While trying to load a large dataset using pandas library pd.read_csv() method, my computer crashed and that started my journey in to exploring big data tools without upgrading my machine.
Pyspark, which uses distributed computing came to my rescue. Using combination of basic SQL commands and spark data frames, selecting files and establishing relationships with other csv files was a breeze. It was easy to aggregate millions of rows into few thousands of rows and convert it back to pandas for data visualization. The cool thing was, we did not need to create a database and still be able to do the analysis, but the downside was what if this data continues to grow bigger in size (big data problem). That will require much more infrastructure like setting up AWS RDS with Postgres and running spark on EC2 instance etc.
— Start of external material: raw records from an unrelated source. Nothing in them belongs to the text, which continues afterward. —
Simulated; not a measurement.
{"formula": "Y5Mg24", "space_group": "I-43m", "property": "phonon-limited electrical resistivity", "method": {"name": "An attempt at harmonic phonons and their coupling to each spin's electrons by linear response in PBEsol, without spin–orbit coupling", "program": "dft", "known_error": "It leaves out magnons and disorder of the spins, and in our tests it gave 0.24 to 0.79 times the measured resistivities of seven magnets that are ordered at 300 K, and Fe's current a polarisation of 21%, against 77% measured in a film (arXiv:2412.20531)."}, "notes": ["It's in PBEsol since we don't run r²SCAN's linear response on magnets."], "caution": "The crystal's structure or ground state is in some doubt; see the notes after the results.", "values": {"resistivity_300K_microohm_cm": null}, "structure": {"cell": {"a": 11.255}, "sites": [["Y", "2a", 0, 0, 0], ["Y", "8c", 0.1876, 0.1876, 0.1876], ["Mg", "24g", 0.09, 0.09, 0.7189], ["Mg", "24g", 0.1438, 0.1438, 0.4683]], "relaxed_in": "r²SCAN", "starting_structure": "a calculated one from the Materials Project"}, "ground_state": {"method": "r²SCAN", "program": "dft", "energy_above_hull_meV_per_atom": 10, "magnetic_order": "ferromagnetic", "kind_of_order_is_decided_in_this_method": false}, "notes_on_the_results": {"notes": ["No value is given. PBEsol loses its moments, so the response would be of another state than the ground state's. Either state may be the real one.", "The remaining notes are on the crystal's structure and ground state.", "The magnetic order is undecided, since the lowest states are too close to rank with confidence. DFT often gives a metal weak moments that the real one lacks, so this one's may not be real."]}, "run_times": {"this_property": ["PBEsol single point, 2 runs (29 atoms): 19 s (5×5×5 k-mesh) and 22 s (3×3×3 k-mesh, spin-polarised) on 4 vCPUs.", "PBEsol single point (29 atoms, 5×5×5 k-mesh, spin-polarised): 19 s on 16 vCPUs (Intel Xeon).", "PBEsol relaxation (29 atoms, 4×4×4 k-mesh, 4 steps): 16 s on 16 vCPUs (AMD EPYC).", "Together these used 12 vCPU-minutes."]}}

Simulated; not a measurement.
{"formula": "Au4GaBi5", "space_group": "C2/m", "property": "Bader charges", "method": {"name": "r²SCAN+rVV10, with Bader's analysis of the density", "program": "our DFT code", "known_error": "In our tests on over 100 crystals, our DFT code's and VASP's mean charges of an element differed by 0.01 e in the median, and by about 0.3 e at most, in perchlorates, where our DFT code's match a calculation with all the electrons."}, "notes": ["Sites are numbered by element in the order of the structure's list, and are given only where an element's atoms differ by 0.05 e or more.", "A Bader charge is not an oxidation state: in a salt it's usually smaller, and in an alloy it also counts how the atoms share the space.", "Our own script averages the atoms' charges, and gives any maximum of the density on a bond between two like atoms of a non-metal or metalloid to those atoms.", "Electrons between the atoms, as in an electride, count as an atom's unless the density has a maximum there.", "The values leave out spin–orbit coupling."], "structure": {"cell": {"a": 16.552, "b": 4.23, "c": 7.241, "beta": 88.25}, "sites": [["Au", "4i", 0.1545, 0, 0.8849], ["Au", "4i", 0.4844, 0, 0.2093], ["Ga", "2a", 0, 0, 0], ["Bi", "2c", 0, 0, 0.5], ["Bi", "4i", 0.3274, 0, 0.3901], ["Bi", "4i", 0.3368, 0, 0.8473]], "relaxed_in": "r²SCAN+rVV10", "starting_structure": "a calculated one from the Alexandria database"}, "values": {"mean_charges_e": {"Au": -0.65, "Ga": 0.66, "Bi": 0.39}, "charges_of_unlike_sites_e": {"Bi1": 0.44, "Bi2": 0.24, "Bi3": 0.52}, "mean_basin_volumes_Å3": {"Au": 23.4, "Ga": 13.7, "Bi": 29.2}}, "ground_state": {"method": "r²SCAN+rVV10", "program": "our DFT code", "energy_above_hull_meV_per_atom": 89, "magnetic_order": "none"}, "run_times": {"this_property": ["Our DFT code, r²SCAN+rVV10 single point with Bader charges (10 atoms, 360 k-points): 32 s on 16 vCPUs (Intel Xeon)."]}}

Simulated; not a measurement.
{"formula": "Pt3Sn", "space_group": "P6_3/mmc", "property": "plasma frequency and Fermi velocity", "method": {"name": "r²SCAN", "program": "The DFT code and BoltzTraP2 26.3.1", "known_error": "In our tests on 28 metals, its plasma frequencies missed the measured ones by 13% in the median and were mostly too high, most of all in the magnets Fe and FeSn, at 1.7 and 2.6 times the measured."}, "notes": ["BoltzTraP2 interpolated the bands from 330 irreducible k-points. The sums over the Fermi surface are at 300 K, without spin–orbit coupling. The plasma frequency is Drude's, unscreened. All electrons are taken to have one mean free path λ, which isn't calculated. Correlations that make electrons heavier are left out."], "structure": {"cell": {"a": 5.714, "c": 4.625}, "sites": [["Pt", "6h", 0.8342, 0.6684, 0.25], ["Sn", "2c", "1/3", "2/3", 0.25]], "relaxed_in": "r²SCAN", "starting_structure": "a calculated one from the Alexandria database"}, "values": {"plasma_frequency_eV": 4.66, "rms_fermi_velocity_1e5_m_per_s": 5.42, "resistivity_times_mean_free_path_1e-16_ohm_m2": 14.2, "lowest_plasma_frequency_eV": 3.25, "highest_plasma_frequency_eV": 6.64, "resistivity_times_mean_free_path_along_best_axis_1e-16_ohm_m2": 7.03, "resistivity_times_mean_free_path_along_worst_axis_1e-16_ohm_m2": 28.8}, "ground_state": {"method": "r²SCAN", "program": "dft", "energy_above_hull_meV_per_atom": 84, "magnetic_order": "none"}, "notes_on_the_results": {"notes": ["The plasma frequency is 3.25 eV in the ab plane and 6.64 along c, with a root mean square of 4.66. On their own k-mesh, these sums have 0.46 states per eV and atom at the Fermi level.", "The resistivity times λ is 28.8 × 10⁻¹⁶ Ω m² in the ab plane and 7.03 along c, with a harmonic mean of 14.2.", "The remaining notes are on the crystal's structure and ground state.", "The crystal lies 84 meV per atom above another structure of this formula, a measured one (COD 1523555) in space group Pm-3m."]}, "run_times": {"this_property": ["r²SCAN single point with band energies, 2 runs (8 atoms, 441 k-points): 22 s (bands at 60 k-points) and 34 s (bands at 152 k-points) on 4 vCPUs (Intel Xeon).", "r²SCAN single point with band energies, 3 runs (8 atoms, 441 k-points): from 10 s (bands at 330 k-points) to 21 s (bands at 320 k-points) on 16 vCPUs (Intel Xeon), summing to 47 s.", "BoltzTraP2, band interpolation and Boltzmann transport, 3 runs (8 atoms, 8 bands): from 9 s (60 irreducible k-points) to 9 s (330 irreducible k-points) on 4 vCPUs (AMD EPYC), summing to 27 s.", "Together these used 18 vCPU-minutes."]}}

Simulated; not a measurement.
{"formula": "TaW3", "space_group": "Immm", "property": "surface energy and work function", "of": {"face": "(1 0 1)", "termination": "half a plane of W, with W at 0.76 Å and Ta at 1.51 Å beneath it as cut"}, "method": {"name": "r²SCAN on a slab", "program": "dft", "known_error": "In our r²SCAN tests, work functions were 0.2 eV too low on average and up to 0.7 (37 faces of 16 crystals), and five elements' mean surface energies within 21% of measurement; compounds' are untested."}, "notes": ["The surface stress is rough: in our test on one face of a metal, it went from 0.8 to 1.9 N/m with the mesh and the thickness.", "The cut leaves half of one plane on each side, and a face that ends in a whole plane can have very different values.", "The cut breaks 41.5 W–W (2.74 to 3.22 Å), 18.5 Ta–W (2.77 to 2.80 Å) and 4.6 Ta–Ta (3.20 Å) bonds per nm², for the two new faces together.", "The slab is bare and stoichiometric. A learned potential (PET-OMat) chose its cut and starting positions, from which r²SCAN relaxed it. A reconstruction may have been missed, and no other thickness was tried.", "The values leave out spin–orbit coupling."], "structure": {"cell": {"a": 3.196, "b": 4.516, "c": 9.052}, "sites": [["Ta", "2a", 0, 0, 0], ["W", "2c", 0.5, 0.5, 0], ["W", "4j", 0.5, 0, 0.2535]], "relaxed_in": "r²SCAN", "starting_structure": "a calculated one from the Open Quantum Materials Database", "slab": {"atoms": 40, "thickness_A": 15.1, "surface_cell": {"a": 5.3, "b": 8.3, "gamma": 100.1}}}, "values": {"surface_energy_J_per_m2": 3.92, "work_function_eV": 4.0, "tensile_surface_stress_averaged_over_directions_N_per_m": 3.6, "outer_atoms_move_out_from_slab_middle_A": {"W": -0.22}}, "ground_state": {"method": "r²SCAN", "program": "dft", "energy_above_hull_meV_per_atom": 5, "magnetic_order": "none"}, "notes_on_the_results": {"notes": ["Another cut of this face gives 3.95 J/m², as the mean of its two sides."]}, "run_times": {"this_property": ["The learned potential PET-OMat, first guess at the structure, which DFT may not use (4 atoms): 8 s on 4 vCPUs (AMD EPYC).", "The learned potential PET-OMat, screening and relaxations of candidate slabs, 4 runs (at most 112 atoms): from 23 s (1 face) to 76 s (13 faces) on 16 vCPUs (AMD EPYC), summing to 2.8 min.", "r²SCAN relaxation in a fixed cell (12 atoms, 96 k-points, cell with vacuum, 5 steps): 53 s on 4 vCPUs (Intel Xeon Platinum 8375C).", "r²SCAN relaxation in a fixed cell (16 atoms, 84 k-points, cell with vacuum, 5 steps): 5 s on one H100 GPU.", "r²SCAN relaxation in a fixed cell, 3 runs (cell with vacuum): from 49 s (16 atoms, 84 k-points, 6 steps) to 70 s (40 atoms, 35 k-points, 6 steps) on 16 vCPUs (AMD EPYC), summing to 3.0 min.", "r²SCAN single point, 4 runs: from 23 s (12 atoms, 204 k-points, cell with vacuum) to 75 s (4 atoms, 3,060 k-points) on 4 vCPUs, summing to 2.9 min.", "r²SCAN single point (16 atoms, 187 k-points, cell with vacuum): 4 s on one H100 GPU.", "r²SCAN single point, 4 runs: from 39 s (8 atoms, 1,694 k-points) to 90 s (40 atoms, 77 k-points, cell with vacuum) on 16 vCPUs (AMD EPYC), summing to 3.8 min.", "Together these used 2.8 vCPU-hours and 9 s of an H100.", "These runs were for 5 cuts of its faces together."]}}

But for now, to keep things moving let’s run this analysis and set up spark on our local machine.
After much research, I decided to use open source software ‘home brew’ for installing spark and its dependencies.
Example: I used it to install java, hadoop, scala and Apache-Spark which simplified installation on my OS machine. Then, set up bash_profile to ensure all of the above is working together and when we run spark on our local machine, it’s not throwing ‘unsupported file error 58’ etc...
You can type open -a TextEdit .bash_profile in your terminal to access and modify your bash profile. Here you will need to include export path for your spark, hadoop and java to make it all work.
Finally, once above set up is done. We will go to our Jupyter notebook and initiate our spark session to read the csv file and start exploring the large data file.